LINFA implements two widely used normalizing flow formulations, MAF [PPM18] and RealNVP [DSDB16].

MAF belongs to the class of autoregressive normalizing flows. Given the latent variable \(\boldsymbol{z} = (z_{1},z_{2},\dots,z_{d})\) it assumes \(p(z_i|z_{1},\dots,z_{i-1}) = \phi[(z_i - \mu_i) / e^{\alpha_i}]\), where \(\phi\) is the standard normal density, \(\mu_i = f_{\mu_i}(z_{1},\dots,z_{i-1})\), \(\alpha_i = f_{\alpha_i}(z_{1},\dots,z_{i-1}),\,i=1,2,\dots,d\), and \(f_{\mu_i}\) and \(f_{\alpha_i}\) are masked autoencoder neural networks (MADE, [GGML15]).

In a MADE autoencoder the network connectivities are multiplied by Boolean masks so the input-output relation maintains a lower triangular structure, making the computation of the Jacobian determinant particularly simple. MAF transformations are then composed of multiple MADE layers, possibly interleaved by batch normalization layers [IS15], typically used to add stability during training and increase network accuracy [PPM18].
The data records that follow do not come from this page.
Computed values

Formula & Symmetry & measured & Functional & Remark & ΔH_f [eV atom⁻¹] \\
\hline
SiSn & Pm-3m, No. 221 & - & GGA-PBE & - & 0.48 \\
Cd3Mg3S5Se & Pmm2, No. 25 & - & SevenNet-0 (machine-learned potential) & - & -0.92 \\
O4PbSe & C2/c, No. 15 & O4PbSe (P21/c): formation enthalpy -609.2 kJ/mol (298 K) & GGA-PBEsol & - & -0.93 \\
AlGa3Ti4 & Pmmm, No. 47 & - & GGA-PBEsol & - & -0.50 \\
C4HfTa3 & C2/m, No. 12 & - & PET-OMat-S (machine-learned potential) & - & -0.76 \\
Au4InSi & C2, No. 5 & - & GGA-PBE & - & -0.04 \\
CdGeIn2O6 & P-6m2, No. 187 & - & r²SCAN & - & -1.49 \\
MgNb2O6 & P42/mnm & MgNb2O6 (Pbcn): formation enthalpy -2576 kJ/mol, or -2.966 eV/atom (powder, DSC heat of reaction of MgO with Nb2O5) & GGA-PBE & doubtful: it includes the strain energy of another functional's geometry & -2.64 \\
PdNi2 & P-3m1 & - & r²SCAN & doubtful: it includes the strain energy of another functional's geometry & 0.08 \\
HfI8Ti & P2, No. 3 & - & PBE+D3(BJ) & - & -1.14 \\
TaNbS8 & P422 & - & MACE-MPA-0 (machine-learned potential) & - & -0.55 \\
In2N3Sc & P3m1, No. 156 & - & r²SCAN & doubtful: it includes the strain energy of another functional's geometry & -0.67 \\
Br3Cl3Cs2Ge2 & P-4m2, No. 115 & - & DFT-LDA & doubtful: it includes the strain energy of another functional's geometry & -1.47 \\
Ge2Si2TiV & F222, No. 22 & - & GGA-PBEsol & - & -0.47 \\
gamma-AlTi & - & formation enthalpy -72.7 kJ/mol & DFT-LDA & - & -0.45 \\
Hf2N2O & I4/mmm, No. 139 & - & SevenNet-l3i5 (machine-learned potential) & - & -2.27 \\
Bi2GeTe4 & I-4m2, No. 119 & Bi2GeTe4 (R-3m): formation enthalpy -149.8 kJ/mol (powder, 298 K, EMF of concentration cells) & LAK & doubtful: it includes the strain energy of another functional's geometry & 0.10 \\
HgPbS2 & P3m1, No. 156 & - & GGA-PBEsol & - & -0.22 \\
CsFeRhF6 & Imma & - & PBE+U & - & -2.46 \\
GaN5Sc4 & R-3m, No. 166 & - & PET-OMAD-S (machine-learned potential) & - & -1.71 \\
Cs2AgTiF6 & Fm-3m & - & r²SCAN+rVV10 & doubtful: it includes the strain energy of another functional's geometry & -2.99 \\
HgS2Zn & P3m1, No. 156 & - & r²SCAN & doubtful: it includes the strain energy of another functional's geometry & -0.59 \\
YV2CoH6 & Amm2 & - & MACE-MPA-0 (machine-learned potential) & - & -0.21 \\
Ge2LuNi2 & I4/mmm, No. 139 & - & GGA-PBE & - & -0.62 \\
Mg2ZnO3 (I4/mmm) (-1.2% uniaxial strain along [110]) was studied in PBE0, where its computed direct band gap equals 5.919 eV. Within MS1, TaZrCN (P6₃mc, #186) is found to have an electronic density of states near the Fermi level (within about 0.2 eV) of 0.247 states/eV per atom. Within BLYP, Sc3Ni2Zn (P4/mmm) is found to have a volume of 17.1 Å^3/atom. Within AM05+SOC, TiBiSe₂ (P-6m2, #187) is found to have a total magnetic moment per atom of 0.12 μB per atom. ScNiGe (P-62m) was studied in GGA-PBEsol, where its ΔEf equals -0.84 eV per atom. Within r2SCAN meta-GGA, CaSi₂Al₂ (P4/nmm, #129) is found to have a computed band gap of 0.00 eV. As measured, CaSi2Al2 (CaSi2Al2 type, P-3m1) has a band gap of 0 eV (a metal, no gap). Within PET-OMAD-S (machine-learned potential), Al₄P₂AsSb (P-42m, #111) is found to have a bulk modulus of 69 GPa. TaPd₂ (Immm, #71) (+3.6% biaxial strain in the (001) plane) was studied in r2SCAN meta-GGA (remark: doubtful: the average over energy may be far from the value at the Fermi level itself, and can even change the other way), where its electronic density of states near the Fermi level (within about 0.2 eV) equals 0.599 states/eV per atom.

hybrid DFT (HSE06) run on NaPbH in P2_1/m finished: E_f = -0.1 eV atom⁻¹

According to GGA-PBEsol, HfW2Si2C5 (R3m) has an atomic volume of 12.3 Å³ per atom.

At the GGA-PBEsol level, MgTl$_{2}$P$_{2}$ (P6$_{3}$/mmc) shows an atomic volume of 23.7 Å³ per atom.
HSE run on Hf2ZrN (Immm, No. 71) (remark: doubtful: it includes the strain energy of another functional's geometry) finished: formation enthalpy = -0.94 eV per atom
LDA run on MgSe2 (C2/m, No. 12) (remark: doubtful: it includes the strain energy of another functional's geometry) finished: formation enthalpy = -0.74 eV per atom
GGA-PBEsol run on V4AuAlC2 (P-6m2, No. 187) finished: formation enthalpy = -0.52 eV per atom
r2SCAN+SOC run on tantalum diantimonide (TaSb2) (Immm, No. 71) (remark: doubtful: it includes the strain energy of another functional's geometry) finished: formation enthalpy = 0.53 eV per atom
r²SCAN run on GaAl3AsBi3 (P3m1) finished: formation enthalpy = -0.06 eV per atom
LAK run on Hg3SSeTe (Imm2, No. 44) (remark: doubtful: it includes the strain energy of another functional's geometry) finished: formation enthalpy = -0.02 eV per atom
HSE06+D3(BJ) run on RePtMo2S8 (P-6m2, No. 187) finished: formation enthalpy = -0.57 eV per atom
PBEsol+D3(BJ) run on BaCaS2 (R-3m, No. 166) finished: formation enthalpy = -2.30 eV per atom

Calculated properties

When Rb2GeF4Br2 (I4/mmm) is calculated with r2SCAN, the static dielectric constant is 5.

Computed values

tetragonal Cu4HfS4 [I-42m] | GGA-PBE | computed energy gap 1.48 eV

RealNVP is another widely used flow where, at each layer the first \(d'\) variables are left unaltered while the remaining \(d-d'\) are subject to an affine transformation of the form \(\widehat{\boldsymbol{z}}_{d'+1:d} = \boldsymbol{z}_{d'+1:d}\,\odot\,e^{\boldsymbol{\alpha}} + \boldsymbol{\mu}\), where \(\boldsymbol{\mu} = f_{\mu}(\boldsymbol{z}_{1:d'})\) and \(\boldsymbol{\alpha} = f_{\alpha}(\boldsymbol{z}_{d'+1:d})\) are MADE autoencoders. In this context, MAF could be seen as a generalization of RealNVP by setting \(\mu_i=\alpha_i=0\) for \(i\leq d'\) [PPM18].